_Text section:_

↓

In the case of spiritual tourism, numerous factors drive destination decisions: connection with the site, cultural motives and famous events/festivals connected with destination, secular, educational, food and environmental (Michopoulou and Jauniškis, 2020; Dabphet, 2021; Rybina and Lee, 2021). Cheer et al. (2017), conceptualizing a framework for spiritual tourism, classified primary drivers of the spiritual parts into two categories, namely, secular and religious drivers, as displayed in Figure 1.

In a nutshell, the motives toward visiting a spiritual destination do not necessitate having spiritual reasons only. Travelers may possess secular or other non-spiritual motives that drive their visit or revisit intentions. Even though few studies have outlined the factors driving the visit intentions in the case of spiritual destinations, the study on the related significance of the factors depicting their priority is missing. Hence, the current study will consider all the motives discussed above and the experts' opinions while developing a hierarchical decision-making model for further analysis.

3. Research methodology

3.1 Sample design and data collection

The pairwise comparison-based survey was designed based on the proposed hierarchical model (Figure 2) to assess the visitors' preference for different criteria and sub-criteria driving visit intentions. The study employed a quota cum convenience sampling technique. Quota sampling is regarded as the suitable method of all existing non-probabilistic sampling methods (Sharma, 2017). Keeping in mind the minimum sample requirements for AHP analysis, the quota of 100 visitors each from all the selected destinations (Varanasi, Golden Temple, Bodh Gaya, Haridwar and Rishikesh, and Vaishno Devi Temple) was fixed (Lee and Ross, 2012). After that, the convenience sampling method was used to collect the data from visitors during the month of September, October and mid-November 2020. Before collecting responses, all the respondents were briefed about the study's objective, the descriptions of the criteria/sub-criteria and how the response is to be provided. Out of 500 responses received, 463 responses were carried forward for further analysis (96 from Varanasi, 93 from the Golden Temple, 88 from Bodh Gaya, 93 from Haridwar and Rishikesh, and 93 from Mata Vaishno Devi), and the rest were excluded due to unengaged or incomplete responses. Among 463 responses received, 253 were males, while the rest were females. The sample comprises 130 foreign tourists and 333 domestic tourists. The age slab of respondents was 20–60 years.

↑

_Work instruction 1:_ According to the text on spiritual tourism, which sampling technique did the study employ?
_Work instruction 2:_ Check each statement against the text on spiritual tourism, answering yes or no and quoting the words that decide it: (a) Every traveler to a spiritual destination must have only spiritual reasons. (b) The sample had more domestic tourists than foreign tourists. (c) Respondents were briefed about the study's objective only after their responses were collected.

_Extracted information:_
↓

Relaxed structures: R-3m Bi3Se4(0001) on P6/mmm YSi2(10-11)

8 cells of Bi3Se4(0001) on 6 of YSi2(10-11), with [5-4-10] along [11-2-3]; the film is strained by +1.4% and −1.5% in the plane and +0.1% along its normal. The learned potential PET-MAD placed the film on the substrate, for up to three pairs of terminations. DFT then relaxed up to 6 Å on each side of the interface, with the rest of the substrate held and the rest of the film rigid, and the same atoms of each slab alone.

The interface (24 Bi, 32 Se, 60 Si and 30 Y atoms), relaxed in r2SCAN+rVV10:
146
Lattice="-4.0667 10.622 0 -10.1667 -5.311 0 0 0 38.4" pbc="T T F"
Si -8.133 -1.769 7.157
Si -4.066 -1.769 7.157
Si -10.167 3.542 7.157
Si -6.1 3.542 7.157
Si -2.033 3.542 7.157
Si -4.066 8.853 7.157
Y -10.173 -3.919 7.868
Y -12.206 1.392 7.868
Y -8.14 1.392 7.868
Y -4.073 1.392 7.868
Y -10.173 6.703 7.868
Y -6.106 6.703 7.868
Si -10.165 -0.86 7.976
Si -6.098 -0.86 7.976
Si -2.032 -0.86 7.976
Si -12.198 4.451 7.976
Si -8.132 4.451 7.976
Si -4.065 4.451 7.976
Si -10.166 0.495 9.932
Si -6.099 0.495 9.932
Si -2.033 0.495 9.932
Si -12.199 5.806 9.932
Si -8.133 5.806 9.932
Si -4.066 5.806 9.932
Y -8.131 -1.721 10.343
Y -4.064 -1.721 10.343
Y -10.164 3.59 10.343
Y -6.097 3.59 10.343
Y -2.031 3.59 10.343
Y -4.064 8.901 10.343
Si -10.164 -3.994 10.78
Si -12.197 1.317 10.78
Si -8.13 1.317 10.78
Si -4.064 1.317 10.78
Si -10.164 6.628 10.78
Si -6.097 6.628 10.78
Si -10.167 -2.405 12.517
Si -6.1 -2.405 12.517
Si -12.2 2.906 12.517
Si -8.133 2.906 12.517
Si -4.067 2.906 12.517
Si -6.1 8.217 12.517
Y -10.167 0.64 12.956
Y -6.1 0.64 12.956
Y -2.033 0.64 12.956
Y -12.2 5.951 12.956
Y -8.133 5.951 12.956
Y -4.067 5.951 12.956
Si -8.133 -1.626 13.395
Si -4.067 -1.626 13.395
Si -10.167 3.685 13.395
Si -6.1 3.685 13.395
Si -2.033 3.685 13.395
Si -4.067 8.996 13.395
Si -6.069 5.249 15.141
Si -12.171 -0.06 15.151
Si -8.168 -0.093 15.196
Si -4.121 -0.089 15.2
Si -10.21 5.247 15.152
Si -4.115 10.533 15.212
Y -10.208 -2.358 15.55
Y -6.135 -2.381 15.53
Y -12.174 2.959 15.533
Y -8.144 2.968 15.506
Y -4.103 2.971 15.502
Y -6.082 8.261 15.54
Si -8.127 5.982 16
Si -4.029 6.029 16.031
Si -10.17 0.727 16.093
Si -6.141 0.679 16.092
Si -2.077 0.655 16.101
Si -12.243 5.963 16.12
Si -10.078 2.315 17.815
Si -6.14 2.296 17.756
Si -2.174 2.276 17.753
Si -8.13 7.464 17.831
Si -4.019 7.562 17.807
Si -8.217 -3.195 17.973
Y -12.149 -0.043 18.189
Y -10.143 5.258 18.226
Y -6.048 5.326 18.169
Y -8.185 -0.081 18.275
Y -4.171 -0.063 18.288
Y -0.2 -0.046 18.465
Si -6.12 -2.391 18.626
Si -10.308 -2.317 18.734
Si -4.148 3.11 18.74
Si -6.103 8.266 18.705
Si -8.046 3.142 18.831
Si -12.122 2.988 18.851
Se -6.256 0.164 20.445
Se -2.392 0.747 20.474
Se -9.737 0.366 20.771
Se -5.289 5.754 21.011
Se -9.743 4.673 21.124
Bi -12.241 1.444 21.194
Bi -1.376 3.444 21.203
Se -3.796 9.312 21.176
Bi -4.597 3.132 21.439
Se -8.063 8.261 21.393
Se -8.254 -3 21.45
Bi -7.689 2.335 21.457
Bi -7.582 5.871 22.609
Bi -6.408 -1.507 22.696
Bi -2.033 -0.798 22.694
Bi -11.981 5.276 22.712
Se -10.235 -4.54 24.692
Se -8.639 -0.536 24.72
Se -4.344 0.142 24.684
Se -11.462 2.78 24.734
Se -7.15 3.447 24.737
Se -2.829 4.106 24.737
Se -9.958 6.761 24.667
Se -5.678 7.395 24.685
Bi -8.256 -2.985 26.261
Bi -11.052 0.334 26.261
Bi -6.731 0.998 26.261
Bi -2.41 1.662 26.261
Bi -9.527 4.317 26.261
Bi -5.206 4.981 26.261
Bi -8.002 8.3 26.261
Bi -3.681 8.964 26.261
Se -10.607 -2.117 27.892
Se -6.287 -1.453 27.892
Se -1.966 -0.789 27.892
Se -9.082 1.866 27.892
Se -4.762 2.53 27.892
Se -11.878 5.185 27.892
Se -7.557 5.849 27.892
Se -3.237 6.513 27.892
Bi -10.149 -4.578 29.88
Bi -8.624 -0.595 29.88
Bi -4.303 0.069 29.88
Bi -11.42 2.724 29.88
Bi -7.099 3.388 29.88
Bi -2.778 4.052 29.88
Bi -9.895 6.708 29.88
Bi -5.574 7.371 29.88
Se -8.196 -3.034 31.274
Se -10.992 0.285 31.274
Se -6.671 0.949 31.274
Se -2.351 1.613 31.274
Se -9.467 4.268 31.274
Se -5.146 4.932 31.274
Se -7.942 8.251 31.274
Se -3.621 8.915 31.274

The strained slab of R-3m Bi3Se4(0001) alone (24 Bi and 32 Se atoms), relaxed in r2SCAN+rVV10:
56
Lattice="-4.0667 10.622 0 -10.1667 -5.311 0 0 0 23.04" pbc="T T F"
Se -8.318 -2.933 6.538
Se -11.114 0.386 6.538
Se -6.793 1.05 6.538
Se -2.473 1.714 6.538
Se -9.589 4.37 6.538
Se -5.268 5.033 6.538
Se -8.064 8.353 6.538
Se -3.743 9.017 6.538
Bi -10.683 -2.053 7.911
Bi -6.362 -1.389 7.911
Bi -2.041 -0.726 7.911
Bi -9.158 1.93 7.911
Bi -4.837 2.594 7.911
Bi -11.954 5.249 7.911
Bi -7.633 5.913 7.911
Bi -3.312 6.577 7.911
Se -10.223 -4.519 9.896
Se -8.698 -0.535 9.896
Se -4.378 0.128 9.896
Se -11.494 2.784 9.896
Se -7.173 3.448 9.896
Se -2.852 4.112 9.896
Se -9.969 6.767 9.896
Se -5.648 7.431 9.896
Bi -8.258 -2.983 11.518
Bi -11.054 0.337 11.518
Bi -6.733 1 11.518
Bi -2.412 1.664 11.518
Bi -9.529 4.32 11.518
Bi -5.208 4.984 11.518
Bi -8.004 8.303 11.518
Bi -3.683 8.967 11.518
Se -10.609 -2.114 13.15
Se -6.288 -1.451 13.15
Se -1.968 -0.787 13.15
Se -9.084 1.869 13.15
Se -4.763 2.533 13.15
Se -11.88 5.188 13.15
Se -7.559 5.852 13.15
Se -3.239 6.516 13.15
Bi -10.151 -4.576 15.137
Bi -8.626 -0.593 15.137
Bi -4.305 0.071 15.137
Bi -11.422 2.727 15.137
Bi -7.101 3.391 15.137
Bi -2.78 4.055 15.137
Bi -9.897 6.71 15.137
Bi -5.576 7.374 15.137
Se -8.198 -3.032 16.531
Se -10.994 0.288 16.531
Se -6.673 0.951 16.531
Se -2.352 1.615 16.531
Se -9.469 4.271 16.531
Se -5.148 4.935 16.531
Se -7.944 8.254 16.531
Se -3.623 8.918 16.531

↑

_Written response 1:_ A quota cum convenience sampling technique.

_Written response 2:_
(a) No: "the motives toward visiting a spiritual destination do not necessitate having spiritual reasons only".
(b) Yes: "130 foreign tourists and 333 domestic tourists".
(c) No: "Before collecting responses, all the respondents were briefed about the study's objective".